**Exercise prompt:** In the thread below on connecting Kafka and PySpark, which version of spark-sql-kafka does the response recommend?

**Extracted text:**
- Opening Delimiter -
I'm having problem understanding how to connect Kafka and PySpark.
I have kafka installation on Windows 10 with topic nicely streaming data. I've installed pyspark which runs properly-I'm able to create test DataFrame without problem.
But when I try to connect to Kafka stream it gives me error:
AnalysisException: Failed to find data source: kafka. Please deploy the application as per the deployment section of "Structured Streaming- Kafka Integration Guide".
Spark documentation is not really helpful - it says: ... groupId = org.apache.spark artifactId = spark-sql-kafka-0-10_2.12 version = 3.2.0 ...
For Python applications, you need to add this above library and its dependencies when deploying your application. See the Deploying subsection below.
And then when you go to Deploying section it says:
As with any Spark applications, spark-submit is used to launch your application. spark-sql-kafka-0-10_2.12 and its dependencies can be directly added to spark-submit using --packages, such as, ./bin/spark-submit --packages org.apache.spark:spark-sql-kafka-0-10_2.12:3.2.0 ...
I'm developing app, I don't want to deploy it. Where and how to add these dependencies if I'm developing pyspark app?
Tried several tutorials ended up being more confused.
Saw answer saying that
"You need to add kafka-clients JAR to your --packages".so-answer
Few more steps could be useful because for someone who is new this is unclear.
versions:
- kafka 2.13-2.8.1
- spark 3.1.2
- java 11.0.12
All environmental variables and paths are correctly set.
CodePudding user response:
Spark documentation is not really helpful - it says ... artifactId = spark-sql-kafka-0-10_2.12 version = 3.2.0 ...
Yes, that is correct... but for the latest version of Spark
versions:
- spark 3.1.2
Have you tried looking at the version specific docs?
In other words, you want the matching spark-sql-kafka
version of 3.1.2.
bin/spark-submit --packages org.apache.spark:spark-sql-kafka-0-10_2.12:3.1.2
Or in Python,
import os
spark_version = '3.1.2'
os.environ['PYSPARK_SUBMIT_ARGS'] = '--packages org.apache.spark:spark-sql-kafka-0-10_2.12:{}'.format(spark_version)
# init spark here
need to add this above library and its dependencies
As you found in my previous answer, also append the kafka-clients
package using comma-separated list.
--packages org.apache.spark:spark-sql-kafka-0-10_2.12:3.1.2,org.apache.kafka:kafka-clients:2.8.1
I'm developing app, I don't want to deploy it.
"Deploy" is Spark terminology. Running locally is still a "deployment"
- Closing Delimiter -
**Given data:**
- Opening Delimiter -
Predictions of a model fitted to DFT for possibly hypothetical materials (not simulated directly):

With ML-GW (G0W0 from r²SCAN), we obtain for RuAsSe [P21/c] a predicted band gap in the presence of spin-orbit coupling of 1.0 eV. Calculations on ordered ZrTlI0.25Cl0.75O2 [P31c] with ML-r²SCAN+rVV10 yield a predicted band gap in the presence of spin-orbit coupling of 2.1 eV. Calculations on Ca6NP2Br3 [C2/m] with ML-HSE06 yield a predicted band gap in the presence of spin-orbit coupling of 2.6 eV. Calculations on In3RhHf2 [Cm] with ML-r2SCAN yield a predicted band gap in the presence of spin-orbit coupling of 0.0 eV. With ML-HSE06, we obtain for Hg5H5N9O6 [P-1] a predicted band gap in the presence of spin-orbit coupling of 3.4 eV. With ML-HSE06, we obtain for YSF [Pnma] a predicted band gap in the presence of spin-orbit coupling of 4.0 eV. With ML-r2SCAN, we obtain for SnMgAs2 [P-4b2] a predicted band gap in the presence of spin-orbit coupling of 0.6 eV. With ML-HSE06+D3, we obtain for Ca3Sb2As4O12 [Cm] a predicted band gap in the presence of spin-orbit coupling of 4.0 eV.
- Closing Delimiter -
- Opening Delimiter -
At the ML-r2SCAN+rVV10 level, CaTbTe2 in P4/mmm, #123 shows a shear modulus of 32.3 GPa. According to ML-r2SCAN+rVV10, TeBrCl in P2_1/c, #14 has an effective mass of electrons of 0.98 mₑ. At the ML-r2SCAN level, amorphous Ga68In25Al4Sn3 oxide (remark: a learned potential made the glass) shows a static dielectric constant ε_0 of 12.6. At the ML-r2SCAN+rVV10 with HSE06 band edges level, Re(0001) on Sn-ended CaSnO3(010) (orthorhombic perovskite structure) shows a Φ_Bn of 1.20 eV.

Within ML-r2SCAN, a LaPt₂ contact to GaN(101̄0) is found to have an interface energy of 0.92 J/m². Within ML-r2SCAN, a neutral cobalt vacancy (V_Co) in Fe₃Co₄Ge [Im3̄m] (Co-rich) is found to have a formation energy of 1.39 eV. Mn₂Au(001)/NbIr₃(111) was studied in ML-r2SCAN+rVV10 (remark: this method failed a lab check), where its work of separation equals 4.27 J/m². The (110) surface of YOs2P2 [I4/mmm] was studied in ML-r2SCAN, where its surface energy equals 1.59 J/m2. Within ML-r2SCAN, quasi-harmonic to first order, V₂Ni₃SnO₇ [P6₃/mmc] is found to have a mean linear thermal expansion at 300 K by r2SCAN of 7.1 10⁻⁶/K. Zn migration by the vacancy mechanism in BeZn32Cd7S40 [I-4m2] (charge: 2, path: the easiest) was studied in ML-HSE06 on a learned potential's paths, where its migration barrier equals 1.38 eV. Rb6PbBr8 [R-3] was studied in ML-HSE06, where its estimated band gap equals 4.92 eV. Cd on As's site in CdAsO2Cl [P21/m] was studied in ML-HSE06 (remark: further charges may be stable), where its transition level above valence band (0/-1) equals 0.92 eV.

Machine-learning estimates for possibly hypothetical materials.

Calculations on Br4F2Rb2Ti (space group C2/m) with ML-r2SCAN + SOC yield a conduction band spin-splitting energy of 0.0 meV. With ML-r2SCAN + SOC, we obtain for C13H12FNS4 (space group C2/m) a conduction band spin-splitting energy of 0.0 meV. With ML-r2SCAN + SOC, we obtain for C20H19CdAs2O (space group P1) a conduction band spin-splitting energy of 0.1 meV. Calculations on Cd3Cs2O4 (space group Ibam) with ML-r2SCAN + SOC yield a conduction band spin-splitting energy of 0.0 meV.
- Closing Delimiter -
**Output:** Version 3.1.2, matching the installed version of Spark.